If these walls could talk, my babez, they would have some tales of their own to tell about the things we say on the regular here at the Warrshop. Anyone who follows ursula on twitter has seen our frequent exchanges during work hours, and my new favorite tag, #NSFWatwork, gives a pretty good idea of our work-play atmosphere here.
Today, however, was a special day, because today I got the whole team to come up with boner puns for this blog post promoting our raccoon boner. The unedited contributions follow, if you're looking to bone up on double entendres before V-Day.
Steph: "Go hard on Valentine's Day with a boner gift."
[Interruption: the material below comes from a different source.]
Within r²SCAN, SrGeF6 (Fm-3m) (-1.2% biaxial strain in the (111) plane) is found to have an E_strain of 0.574 meV atom⁻¹ and an avg. in-plane stress (+ = tension) of -0.409 GPa.

Within BEEF-vdW, CsCaP (No. 129) ((001) in-plane biaxial strain of +0.5%) is found to have an E_strain of 0.204 meV atom⁻¹ and an avg. in-plane stress (+ = tension) of 0.205 GPa.

Within PET-MAD-S 1.6 (machine-learned potential), orthorhombic cesium lead bromide (uniaxially strained by -1.6% along [010]) is found to have an E_strain of 0.601 meV atom⁻¹ and a longitudinal stress in uniaxial tension (+) or compression (−) of -0.308 GPa.

Within r2SCAN+D3(BJ)-ATM, In3GaAl2N6 (No. 156) ((0001) in-plane biaxial strain of +1.2%) is found to have an E_strain of 3.710 meV atom⁻¹ and an avg. in-plane stress (+ = tension) of 3.740 GPa.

Wendy: "Get her off for 15% off. Are we doing a promo?"
Wendy: "RUIN her Valentine's Day with a boner."
George: "No, no—that makes it sound like our product sucks. It should be Ruin HER this Valentine's Day with a boner."
Ursula: "Get your boner on."
(around this point, everyone else pretty much lost interest.)
George: "Break in the V-Day with a boner."
Neumz: "This Valentine's Day, give her the D."
George: "Make your boner look HUGE. Or, like, Give her a boner she'll never forget."
Neumz: "Shouldn't it be give HIM a boner? Make it gender neutral. Or, like, Say those three little words she's been dying to hear...here's a boner?"
George: "When picking out a gift for your special someone, don't make a boner. Make it a boner."
Neumz: "Give a ballsy V-Day gift."
George: "But there are no balls."
Neumz: "Duh. Balls not included."
George: "How about Bone Your Special Someone?"
Neumz: "Make it shorter."
George: "Bone your baby!"
George: "Yeah, that was a misstep."
Neumz: "How about Bone Your Boo!"
George: "Great. I like it."
Neumz: "Me too."
George: "In retrospect, 'bone your baby' is not the best idea when we also sell Tushiez."
Neumz: "That's what I'm saying. So wrong out of context."
George: "It's a creative process, all right?"
New banner courtesy of Jenny, one of our new Graphic Design intern Warriorz.
Three cheerz for the creative process!